Volodymyr Groysman’s tenure as vice Prime Minister could have ended after the 100 days that he had worked in Arseniy Yatseniuk’s team. Immediately after the inauguration, President Petro Poroshenko asked him to lead his Administration. Groysman refused, motivating it with the necessity to finish what he started in the Cabinet of Ministers of Ukraine. Essentially, the reform of local government.
“If we are to give power to the oblasts, we will get feudal principalities; no, the power should be delegated to territorial communities directly,” says Groysman. In “civilian life,” so before Maidan, the young mayor of Vinnytsya was considered one of the most successful mayors in the country. Mobilised to the government, today he works in the office he inherited from Olexandr Vilkil and Boris Kolesnikov.
Groysman has already prepared the theoretical basis of the reform, the realisation of which in practice is being halted by war. In addition, purely political circumstances are unfolding as well: the new Constitution, re-election, without which any means will be half-baked.

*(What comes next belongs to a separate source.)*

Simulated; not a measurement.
{"formula": "TiNb4Sn", "space_group": "Cmmm", "property": "relaxed structure and formation energy", "method": {"name": "r²SCAN", "program": "dft", "known_error": "On alloys and other crystals with few anions or none in our tests, it missed measured formation enthalpies by 0.05 eV per atom and volumes by 1.5% on average. Its competing phases and elements may have used any of our builds. Put on one zero, their energies agreed within 0.13 meV per atom in nine of ten, but about one magnetic run in fifty ended in another state."}, "notes": ["A learned potential took the relaxation's first steps, and DFT finished it. No distortion of lower symmetry was looked for, except any that an order of spins or orbitals brings, so the crystal may be unstable against one.", "The values with spin–orbit coupling rest on a further run, with no atom moved and the spins started along c. All the others leave it out.", "The hull is built from a list of measured and predicted phases of these elements, in the same method. Most of those were relaxed by a learned potential and then loosely by DFT, which in a few left the potential's cell as it was.", "In our tests the cohesive energies of 22 transition metals missed by 0.4 eV per atom on average, and a compound carries its elements' errors in proportion.", "The states at the Fermi level are averaged over about 0.1 eV.", "A label such as Nb1 counts that element's sites, in the structure's order.", "The formation energy is relative to ω-Ti (lower in r²SCAN than its usual form), bcc Nb and grey Sn.", "Our list of phases has no other structure of this formula, so none was compared.", "r²SCAN puts grey tin, the reference for Sn, about 0.1 eV per atom too far below white tin, the metal (against the real difference in Mehl et al., arXiv:2010.07168). So a metal's formation energy can be about 0.1 eV too high for each Sn atom, as our fit to measured intermetallics also finds, with a wide scatter. That changes its energy above the hull only where elemental Sn is a competing phase.", "r²SCAN can give a metal moments that are too large, or that the real one lacks, and can choose the wrong order."], "caution": "Some of these results are doubtful; see the notes after them.", "structure": {"cell": {"a": 3.492, "b": 13.785, "c": 4.579}, "sites": [["Ti", "2a", 0, 0, 0], ["Nb", "4i", 0, 0.3347, 0], ["Nb", "4j", 0, 0.1685, 0.5], ["Sn", "2c", 0.5, 0, 0.5]], "relaxed_in": "r²SCAN", "before_relaxation": {"source": "a calculated one from the Alexandria database", "space_group": "Cmmm", "cell": {"a": 3.48, "b": 13.853, "c": 4.606}, "sites": [["Ti", "2a", 0, 0, 0], ["Nb", "4i", 0, 0.3347, 0], ["Nb", "4j", 0, 0.1686, 0.5], ["Sn", "2c", 0.5, 0, 0.5]]}}, "values": {"formation_energy_eV_per_atom": -0.149, "energy_above_hull_meV_per_atom": 49, "cohesive_energy_eV_per_atom": 5.76, "band_gap_eV": 0.0, "states_at_fermi_level_per_eV_per_atom": 0.68, "unenhanced_sommerfeld_coefficient_mJ_per_K2_per_mol_of_atoms": 1.59, "density_g_per_cm3": 8.11, "volume_Å3_per_atom": 18.37, "magnetic_order": "antiferromagnetic", "kind_of_order_is_decided_in_this_method": false, "net_moment_μB_per_formula_unit": 0.0, "formation_energy_with_spin_orbit_eV_per_atom": -0.149, "band_gap_with_spin_orbit_eV": 0.0, "states_at_fermi_level_with_spin_orbit_per_eV_per_atom": 0.67, "dimensions_of_bonding": 3, "is_polar": false, "nearest_neighbours_Å": {"Nb–Nb": 2.85, "Ti–Nb": 2.87, "Ti–Sn": 2.88}, "neighbours": {"Ti": "8 Nb (4 at 2.87 and 4 at 3.26 Å), 4 Sn at 2.88 Å and 2 Ti at 3.49 Å", "Nb1": "2 Ti at 2.87 Å, 10 Nb at 2.88 to 3.49 Å and 2 Sn at 3.23 Å", "Nb2": "10 Nb (6 at 2.85 to 2.88 and 4 at 3.24 to 3.49 Å), 2 Sn at 2.91 Å and 2 Ti at 3.26 Å", "Sn": "4 Ti at 2.88 Å and 8 Nb (4 at 2.91 and 4 at 3.23 Å)"}, "shortest_distances_of_other_pairs_Å": {"Sn–Sn": 3.49}, "lowest_mixture_of_other_formulas": [{"formula": "TiNb12Sn3", "space_group": "Pmmm", "share_of_atoms": 0.533, "formation_energy_eV_per_atom": -0.191, "structure_is_from": "Alexandria"}, {"formula": "Ti2NbSn", "space_group": "Cmcm", "share_of_atoms": 0.267, "formation_energy_eV_per_atom": -0.358, "structure_is_from": "OQMD"}, {"formula": "Nb", "share_of_atoms": 0.2}], "energy_above_that_mixture_meV_per_atom": 49}, "notes_on_the_results": {"notes": ["The magnetic order is undecided, since the lowest states are too close to rank with confidence."]}, "run_times": {"relaxation_and_ground_state": ["The learned potential PET-MAD, first guess at the structure, which DFT may not use (6 atoms): 15 s on 4 vCPUs (Intel Xeon).", "r²SCAN single point, 8 runs: from 9 s (6 atoms, 288 k-points, light settings) to 28 s (12 atoms, 144 k-points, spin-polarised, light settings) on 4 vCPUs (AMD EPYC), summing to 2.2 min.", "r²SCAN single point, 8 runs (spin-polarised): from 8 s (12 atoms, 144 k-points, light settings) to 31 s (24 atoms, 96 k-points, light settings) on 16 vCPUs, summing to 2.4 min.", "r²SCAN relaxation, 2 runs (spin-polarised): 21 s (12 atoms, 200 k-points, 5 steps) and 23 s (6 atoms, 450 k-points, 7 steps) on 16 vCPUs (AMD EPYC).", "r²SCAN single point with band energies (12 atoms, 480 k-points, bands at 288 k-points, spin-polarised): 43 s on 16 vCPUs (Intel Xeon).", "r²SCAN single point with density of states (12 atoms, 96 k-points, 768-point k-mesh for the density of states, spin-polarised): 24 s on 16 vCPUs (AMD EPYC).", "r²SCAN+SOC single point with density of states (12 atoms, 96 k-points, 768-point k-mesh for the density of states): 98 s on 16 vCPUs (AMD EPYC).", "Together these used 1.7 vCPU-hours."]}}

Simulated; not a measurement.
{"formula": "Rb2NdPuO6", "space_group": "Fm-3m", "property": "effective masses", "method": {"name": "r²SCAN without spin–orbit coupling or phonons, as the bare bands' conductivity masses, averaged over each edge's carriers at 300 K", "program": "Our DFT code and BoltzTraP2 26.3.1"}, "notes": ["The distance to the next band is the least at one k-point, among the states within 0.1 eV of the edge.", "The masses are averaged over magnetic domains.", "Real 4f levels, which are left out, can lie within the gap, and then take the place of a band edge.", "The moments are held in their order, which a real crystal may have lost at 300 K. Another order, even of nearly the same energy, can halve or double a heavy mass.", "In reality an actinide's 5f bands are much changed by spin–orbit coupling and by correlation, which are left out, so the figures for any edge that is made of them are only a rough guide.", "The remaining notes are on the crystal's structure and ground state.", "Nd is calculated as trivalent, with its 4f electrons held in the core, so their moment and levels are left out. Its PAW file is pslibrary's, regenerated with an added f projector that was set by agreement with VASP.", "A partly filled 5f shell has several states in r²SCAN, and a calculation can end in one that is up to 0.1 eV per atom above the lowest, with another gap and another ranking of the magnetic orders.", "r²SCAN puts the filled 5f levels of plutonium too high and the empty ones too low, so the real gap may be much wider than r²SCAN's, as it was by 1.5 to 2 eV in our tests of three dioxides.", "With spin–orbit coupling a gap in r²SCAN is usually too narrow, so it needn't be nearer the real one than the gap without.", "The ground state's values with spin–orbit coupling are our DFT code's without it, plus the changes that VASP finds in r²SCAN, since our DFT code can't add it with our PAW files that hold 4f electrons in the core.", "r²SCAN can choose the wrong magnetic order, or give one to a crystal that really has none."], "caution": "Some of these results are doubtful; see the notes after them.", "structure": {"cell": {"a": 8.741}, "sites": [["Rb", "8c", 0.25, 0.25, 0.25], ["Nd", "4a", 0, 0, 0], ["Pu", "4b", 0.5, 0.5, 0.5], ["O", "24e", 0.2703, 0, 0]], "relaxed_in": "r²SCAN", "starting_structure": "a calculated one from the Alexandria database"}, "values": {"electron_mass_mₑ": 11, "electron_density_of_states_mass_mₑ": 18, "effective_density_of_conduction_states_at_300_K_per_cm3": 1.9e+21, "distance_to_the_next_conduction_band_of_its_spin_eV": 0.0, "hole_mass_mₑ": 4.4, "hole_density_of_states_mass_mₑ": 26, "effective_density_of_valence_states_at_300_K_per_cm3": 3.4e+21, "distance_to_the_next_valence_band_of_its_spin_eV": 0.0}, "ground_state": {"method": "r²SCAN", "program": "our DFT code", "energy_above_hull_meV_per_atom": 0, "magnetic_order_without_4f_moments": "antiferromagnetic"}, "notes_on_the_results": {"notes": ["Two bands of one spin meet at the conduction bottom, to within 5 meV.", "The magnetic cell is twice as large as the crystal's primitive cell. That folds the bands, so the next band can be the same one, brought from another wavevector.", "The remaining notes are on the crystal's structure and ground state.", "The ground state's moments on plutonium are the spins alone, without the orbital moments that spin–orbit coupling brings. The real moments on plutonium, and their order, may be quite different, or they may vanish.", "The ground state's band edges weren't searched for again with spin–orbit coupling, so its gap with that may be too wide."], "on_the_method": {"known_error": "We have no test on magnets or on bands as narrow as its electrons' and holes', whose masses depend strongly on the functional, and whose real carriers often hop as small polarons."}}, "run_times": {"this_property": ["Our DFT code, r²SCAN single point with band energies, 5 runs (20 atoms, 108 k-points, spin-polarised): from 17 s (bands at 28 k-points) to 1.7 min (bands at 320 k-points) on 16 vCPUs (Intel Xeon), summing to 6.2 min.", "BoltzTraP2, band interpolation and Boltzmann transport (20 atoms, 38 bands, 433 irreducible k-points): 11 s on 4 vCPUs (AMD EPYC).", "Together these used 99 vCPU-minutes."]}}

This interview is the dissolution of stereotypes. The stereotype that decentralisation is something extremely complex and complicated, that one cannot make sense of that. That it is not beneficial to regular citizens, but the local elites, which are simply fooling the regular citizens. That decentralisation and coherent budget policies are discordant. That Donbas is unique in its demands to be “heard in Kyiv.”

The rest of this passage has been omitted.